For the first time, the number of applicants to Emory College has passed the 10,000 mark, an incredible 70 percent increase since only 1990. Dan Walls, dean of admission, confirmed that the 10,000 mark had been passed and the final number of applications received was at 10,004.
"I don't know of any other University that had the kind of growth in the applicant pool we've had over such a short period of time," said Walls. Since 1990, when applications numbered 5,900, the pool has grown steadily, with a small decrease in 1995 of less than 2 percent.
Walls said that an initial review of the applications showed that the quality of the pool is extremely strong, and that the geographic range is very similar to last year's pool, reflecting gradual growth across the country. Numbers of applicants from Georgia and Florida have increased slightly this year.
The rise in numbers, according to Walls, is not merely a reflection on the work of the Office of Admission, but a "validation of everyone's efforts to see Emory grow and develop." The increase in applications "is a strong vote of confidence in Emory," he said. "It's a good barometer as to where we are as an institution."
The process now moves to winnowing down those 10,000 applications to a much smaller number, and that process is an intensive, paper-laden one. The growth in applications affects everyone, Walls said, from the person who opens the mail, to those who do data entry and filing, to the admission staff who spend hours reading folders and making recommendations. The size of that staff, according to Walls, has not increased in the past four years, despite the rise in applications and accompanying rise in workload.
This year will be a telling one for Emory in terms of yield, or the percentage of accepted students who choose to attend. Last year's statistics saw a rise in the yield, and Walls will find out this year if that signals a new stage in admissions or if it was merely a "blip." The goal for next year's freshman class is 1,125, and "we plan on hitting that target number and not overshooting," he said.
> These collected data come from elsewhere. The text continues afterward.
Formula, Symmetry, System, Theory, Calculated band gap [eV]
BaBiF6, No. 12, constrained to the CaBiF6 lattice, r2SCAN+D4, 0.0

DFT results

At the BLYP+D3(BJ) level, a (100) film of KAuBr3 (about 11 Å thick (on the ordered crystal's own axes), with I for the outermost Br) shows an electron affinity χ of 4.7 eV.
In the lab, ZnSe (F-43m) shows an electron affinity of 3.9 eV. According to DFT-PBEsol, a ZnSe(11-20) slab in R3m, No. 160 (10.0 Å slab) has an electron affinity χ of 3.8 eV.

Simulation summary

[r²SCAN] Na₂NiTiO₄ (#13), element: Na: hull distance of the fully Na-depleted structure = 166 meV per atom
[r2SCAN+rVV10] NaTi₂VSe₄ (#164), element: Na: hull distance of the fully Na-depleted structure = 85 meV per atom
[r²SCAN] maricite NaMnPO4 (Pnma), element: Na: hull distance of the fully Na-depleted structure = 14 meV per atom
[r²SCAN] Na2NiF4 (P21/c), element: Na: hull distance of the fully Na-depleted structure = 40 meV per atom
| Crystal | Space group | System | Method | Calculated band gap [eV] | experiment |
|---|---|---|---|---|---|
| Bi2Sr4O | I4/mmm | - | r2SCAN+D4 | 1.26 | - |
| LiInTe2 | Pnnm | - | PBEsol | 0.27 | LiInTe2 (tetragonal, I-42d): band gap 1.5 eV (direct) |
| InFeTi2 | P4/mmm | - | MS-B86bl | 0.00 | - |
| Pb3CdTe4 | R-3m | (11-20) surface, 9.0 Å film | PBEsol | 0.81 | - |
| AlGa2NAs2 | Cm | (010) face, slab thickness = 7.5 Å | PBEsol | 1.34 | - |
| InGa3N2As2 | Cm | - | HSE06 | 0.00 | - |
| ZnRu2W | P4/mmm | (110) face, slab thickness = 6.5 Å | HISS | 0.00 | - |
| Co4Rh3 | Imm2 | - | r²SCAN | 0.00 | - |
| MnMgRbCl6 | C2 | - | HSE06 | 1.99 | - |
| ordered MoSi1.5Ge0.5 | Amm2 | (010) face, slab thickness = 9.1 Å | r²SCAN | 0.00 | - |
| SiGe2N4 | P2_1/m | (010) face, slab thickness = 4.5 Å | HSE06@PBE | 1.73 | - |
| La4AuAg2Ga | R-3m | (10-10) surface, 6.1 Å film | HSE06 | 0.00 | - |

DFT results

crystal	system	functional	result
[Al(C<sub>6</sub>H<sub>4</sub>NO<sub>2</sub>)(H<sub>2</sub>O)<sub>4</sub>]²⁺(aq)	octahedral, singlet, ligand bound by 1 carboxyl O and 1 ring N; ligand, in any protonation state: picolinate	B3LYP-D4/C-PCM with no outer waters	Al–O(carboxyl) distance 1.853 Å; d(Al–N_ring) 1.987 Å; d<sub>min</sub>(Al–OH2) 1.902 Å; max. aluminum–water bond length r(Al–O<sub>w</sub>) 1.941 Å
[Al(C<sub>3</sub>H<sub>7</sub>NO<sub>2</sub>)(OH)(H<sub>2</sub>O)<sub>4</sub>]²⁺(aq)	octahedral, singlet, ligand bound by 1 carboxyl O, protonated at amine N; ligand, in any protonation state: β-alaninate	B3LYP-D4/C-PCM with no outer waters	Al–O(carboxyl) distance 1.864 Å; Al–O(hydroxide) bond distance 1.803 Å; d<sub>min</sub>(Al–OH2) 1.943 Å; max. aluminum–water bond length r(Al–O<sub>w</sub>) 1.978 Å
[Al(C<sub>3</sub>H<sub>6</sub>NO<sub>3</sub>)(H<sub>2</sub>O)<sub>4</sub>]²⁺(aq)	octahedral, singlet, ligand bound by 1 amine N and 1 carboxyl O, protonated at alcohol O; ligand, in any protonation state: L-serinate	B3LYP-D4/C-PCM with no outer waters	Al–O(carboxyl) distance 1.847 Å; r(Al–N_amine) 2.012 Å; d<sub>min</sub>(Al–OH2) 1.915 Å; max. aluminum–water bond length r(Al–O<sub>w</sub>) 1.939 Å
Computed values

Cl6HgMnRb2 (100) surface (Fm-3m, no. 225), 14.4-Å-thick slab; HSE06 (remark: not the ground state); γ_surf: 0.17 J m-2
B19′ NiTi; rMS-RPBEl; average DOS within approximately ±0.2 eV of the Fermi level: 0.563 states/eV per atom; mean Fermi velocity ⟨vF⟩: 2.526 10⁵ m/s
WC run on Tl3AsSe3 [R3m, No. 160] finished: theoretical bandgap energy = 0.20 eV [experiment: band gap 1.3 eV]
AM05 run on Au2Ge [P6_3/mmc, No. 194] (remark: doubtful: it includes the strain energy of another functional's geometry) finished: ΔHf = 0.09 eV per atom
r2SCAN run on TaHf2ScO8 [I-4, No. 82] finished: D_calc = 9.027 g/cc, average nearest-neighbor distance = 1.997 Å, cell length a = 5.027 Å, cell length c = 10.35 Å, ⟨d⟩ from the Sc site to its 8 NNs = 2.246 Å
GW (G₀W₀@PBE) run on ZrHfS2Se2 [Cm, No. 8] finished: theoretical direct band gap = 1.170 eV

formula, symmetry, theory, remark, result
orthorhombic Co2IrMn, Pmmm, r2SCAN meta-GGA, -, maximum atomic magnetic moment μ_max 3.45 μB; magnetic polarization J 1.18 T; magnitude of the spin polarization at the Fermi level 31 %; ferromagnetic stabilization energy relative to the lowest competing magnetic order -82 meV per magnetic atom
orthorhombic O6RuZr2, Pca21, r2SCAN meta-GGA, -, maximum atomic magnetic moment μ_max 0.96 μB; magnetic polarization J 0.00 T; ferromagnetic stabilization energy relative to the lowest competing magnetic order -41 meV per magnetic atom
orthorhombic AgFe3Ru3, Pmm2, r2SCAN meta-GGA, the magnetic order is undecided, maximum atomic magnetic moment μ_max 2.97 μB; magnetic polarization J 1.01 T; magnitude of the spin polarization at the Fermi level 22 %; ferromagnetic stabilization energy relative to the lowest competing magnetic order 0.0 meV per magnetic atom
Li2Mn5Al3, R-3m, r2SCAN meta-GGA, the magnetic order is undecided, maximum atomic magnetic moment μ_max 3.93 μB; magnetic polarization J 0.21 T; magnitude of the spin polarization at the Fermi level 31 %; ferromagnetic stabilization energy relative to the lowest competing magnetic order -47 meV per magnetic atom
First-principles data

Y6In2O (space group #225), (110) facet, terminated by a half layer of Y, with Y2In2O beneath; DFT (r2SCAN); direction-averaged surface stress (tensile positive) 1.3 N/m
La6SnBi (space group #123), (001) facet, terminated by 2 La, with LaSn beneath and, on the other side, LaBi-terminated, with 2 La beneath; DFT (r2SCAN); averaged surface energy E_surf 0.72 J/m^2; tensile surface stress averaged over both faces and all in-plane directions 1.5 N/m
PtZn2Al6 (space group #71), (100) facet, PtZn2Al6-terminated, with PtZn2Al6 beneath; DFT (r2SCAN); work function φ 4.50 eV
V12O29 (space group #12); DFT (r2SCAN); E_f -2.48 eV atom⁻¹
Ba5SnTe6 (space group #12), nitrogen at the tellurium position (NTe), site 4i at 0.26 0 0.74; r2SCAN+rVV10 with HSE06 band edges (remark: further charges may be stable); E(0/+3) - E_VBM 0.44 eV; E_CBM - E(0/+3) 1.86 eV; E(-1/0) - E_VBM 0.74 eV; E_CBM - E(-1/0) 1.56 eV
La3N2 (space group #164); r2SCAN+rVV10; layer strain upon isolation from the bulk -0.5 %; basal spacing of the crystal 9.62 angstrom; min. interlayer contact length 4.37 angstrom
monoclinic HfO2 (space group P21/c), Nb on Hf's site next to Sn on Hf's site; hybrid DFT (HSE06); E(0/+1) - E_VBM 3.78 eV; E_CBM - E(0/+1) 1.91 eV; E(-2/0) - E_VBM 4.49 eV; E_CBM - E(-2/0) 1.20 eV; E(-3/-2) - E_VBM 4.96 eV; E_CBM - E(-3/-2) 0.72 eV
HfZrO4 (space group #7), silicon at the hafnium position (SiHf), an ordered alloy; hybrid DFT (HSE06) (remark: some electrons of Si_Hf(-2) may be the host's own); total magnetization for charge state q = -2 0 μB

Calculated properties

1. CrFeTeO6 [P42nm, no. 102]: r²SCAN+U η_OER 0.80 V, ΔG(OH* → O*) 1.13 eV, Gibbs free energy of OH adsorption 1.08 eV
2. Ge2VO6 [P42/mnm, no. 136]: r²SCAN+U η_OER 0.84 V, ΔG(OH* → O*) 1.20 eV, Gibbs free energy of OH adsorption 0.25 eV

- a-InGaZnO4 (cooling rate 3 K/ps), O atom (bonded to 1 In, 2 Ga and 1 Zn; 2.84 Å from the defect) at an O vacancy holding one H (charge -1; as H on metal; the missing O was bonded to 2 In, 1 Ga and 1 Zn; nearest metals Zn at 1.7 Å, Ga at 1.7 Å, In at 2.0 Å, In at 2.3 Å and Zn at 3.2 Å): LAK on r2SCAN geometries (remark: such values missed their lab check; a learned potential made the glass; it may ionize in a larger cell; metals trap two of the electrons, and in HSE06 such forms are almost never as stable as charge +1; the sign means little, as η is near 1) quadrupole coupling C_Q of ¹⁷O 1.87 MHz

Simulation summary

We ran HSE03 on B20 RuGe (P2₁3, No. 198) (remark: doubtful: the step to a band edge, which was taken from another method's bands, may not hold here) and found that its computed band gap is 0.39 eV. Experimentally, it has a band gap of 0.15 eV (B20 cubic, ceramic, electrical resistivity).
We ran GGA-PBE on monoclinic Ta₃Si₂Ge₄ (C2, No. 5) and found that its computed band gap is 0.00 eV.
When rock-salt AlN(1 1 0) surface (film 4.3 angstroms in thickness) is calculated with HSE, the computed band gap is 0.83 eV. When bulk AlN (2H, P63mc) is measured, the band gap is 6.2 eV (300 K).
We ran HSE06@PBE on monoclinic MoWS₃Se (Cm, No. 8) and found that its computed band gap is 1.45 eV.
When the (11-20) surface of PbSi3C4 (P3m1) (8.1 Å film) is calculated with GGA-PBEsol (remark: doubtful: the gap is so narrow that the bands may be crossed or inverted), the computed band gap is 0.14 eV.
We ran optB88-vdW on TaP (I41md) and found that its computed band gap is 0.00 eV. Experiment gives TaP (I41md) a band gap of 0 eV (metallic, no gap).
We ran PBE+D4 on an atomically thin sheet of rhombohedral ordered InTe₀.₅Se₀.₅ (R3m, No. 160) (1L) and found that its computed band gap is 1.18 eV.
When monoclinic Mg₅PbTeSSe₄ (Cm, No. 8) is calculated with PBE+D3, the computed band gap is 1.54 eV.
When rhombohedral InZnScO₄(11-20) surface (R3m, No. 160) (film 8.5 angstroms in thickness) is calculated with HSE, the computed band gap is 3.44 eV.
When tetragonal NbTaTi₂Sr₄O₁₂ (I4/mmm, No. 139) is calculated with GGA-PBEsol, the computed band gap is 0.00 eV.
When a sheet of Mg2SiSe6S (R3) (2 layers) is calculated with PBE+D3(BJ) (remark: doubtful: the gap is so narrow that the bands may be crossed or inverted), the computed band gap is 0.09 eV.
When monoclinic Zn₄ScNaN₄(1 0 0) surface (P2/m, No. 10) (film 11.5 angstroms in thickness) is calculated with PBE0, the computed band gap is 2.50 eV.
We ran PBE0 on rhombohedral ordered InP₀.₆Sb₀.₄ (R3m, No. 160) and found that its computed band gap is 0.38 eV.
We ran HSE on triclinic HgCd₅SeTe₅ (P1, No. 1) and found that its computed band gap is 1.15 eV.
When β-Sn₃N₄(0001) surface (P6₃/m, No. 176) (film 6.9 angstroms in thickness) is calculated with HSEsol, the computed band gap is 1.16 eV. Measurements on bulk Sn3N4 (γ, spinel, Fd-3m) find a band gap of 1.55 eV.
When the (11-20) surface of w-BN (P63mc) (7.7 Å film) is calculated with HSE06@PBE, the computed band gap is 5.46 eV. Experiment gives bulk BN (hexagonal, P63/mmc) a band gap of 5.96 eV (indirect).
When orthorhombic Li₄GeS₃O (Cmc2₁, No. 36) is calculated with GGA-PBE, the computed band gap is 1.85 eV.
When monoclinic GaAlIn₄N₆ (Cm, No. 8) is calculated with HSE06@PBE, the computed band gap is 1.30 eV.
We ran HSE06@PBE on an atomically thin sheet of monoclinic BiCdO₂Cl (P2₁/m, No. 11) (2L) and found that its computed band gap is 4.07 eV.
We ran GGA-PBEsol on orthorhombic NiSi(0 1 0) surface (Pmmn, No. 59) (film 13.1 angstroms in thickness) and found that its computed band gap is 0.00 eV. Experimentally, bulk NiSi (Pnma) has a band gap of 0 eV (a metal, no gap).
When trigonal B₄N₂PAs(11-20) surface (P3m1, No. 156) (film 4.4 angstroms in thickness) is calculated with r²SCAN, the computed band gap is 0.00 eV.
When orthorhombic ordered Sn₀.₅Si₀.₅O₂(0 1 0) surface (Cmmm, No. 65) (film 12.9 angstroms in thickness) is calculated with HSE06@PBE, the computed band gap is 3.25 eV.
We ran HSE on SbBr3 (C2/m) and found that its computed band gap is 2.85 eV.
We ran r²SCAN on orthorhombic Cu₂SrO₃ (Pmmn, No. 59) and found that its computed band gap is 0.00 eV.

Simulation summary

Zn(C2H5)F(ads) → Zn(C2H5)(ads) + F(ads) on the Rh(111) surface / rev-vdW-DF2 / Zn-F distance in the transition state (breaking bond): 2.39 Å / magnitude of the transition state's imaginary frequency (rigid slab): 25 cm-1 / net Bader charge on the adsorbate in the transition state: -0.23 e / zero-point correction to the forward barrier: 0.00 eV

Calculated properties

Crystal; Symmetry; Functional; Lowest zone-center optical phonon frequency from r2SCAN (imaginary modes shown as negative) [cm^-1]; r2SCAN maximum zone-center phonon frequency without the nonanalytic correction [cm^-1]; ω_min at cell-doubling q-points (r2SCAN, negative if imaginary) [cm^-1]; r2SCAN most negative phonon frequency (0 if no imaginary modes) [cm^-1]; Maximum phonon energy ħω_max (r²SCAN) [cm^-1]; r²SCAN mean phonon frequency [cm^-1]
ZrTaP; Pnma, #62; r2SCAN, harmonic; 109; 373; 60; 0; 381; 218
In₂TeSe₄; I4/m, #87; r2SCAN, harmonic; 53; 240; 31; 0; 242; 124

DFT results

At the r2SCAN+rVV10 level, C$_{8}$H$_{2}$Cu$_{2}$N$_{12}$O [C2/c, no. 15] shows a computed smallest direct band-gap energy E$_{g}$,dir of 1.05 eV.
Task: estimate the SCAN result for La₂CoNi₇Zn₂ [P6̄m2, No. 187] (remark: doubtful: it includes the strain energy of another functional's geometry).
Answer: mixing energy relative to LaNi₄Zn and LaCo₄Zn in the P6̄m2 structure 11.27 meV/atom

One factor that will be considered is a student's demonstrated interest in Emory; the admission staff monitors contacts throughout the year. "We'll give a little edge to students who have demonstrated a strong interest. Five years ago, we didn't look at that so much."
Oxford College is also experiencing a rise in applications, according to Director of Admission and Financial Aid Jennifer Taylor. "We're up 10 percent from this same time last year," said Taylor. Oxford operates with a rolling deadline, which means they will continue to receive applications, while the deadline for application to Emory College was Jan. 15.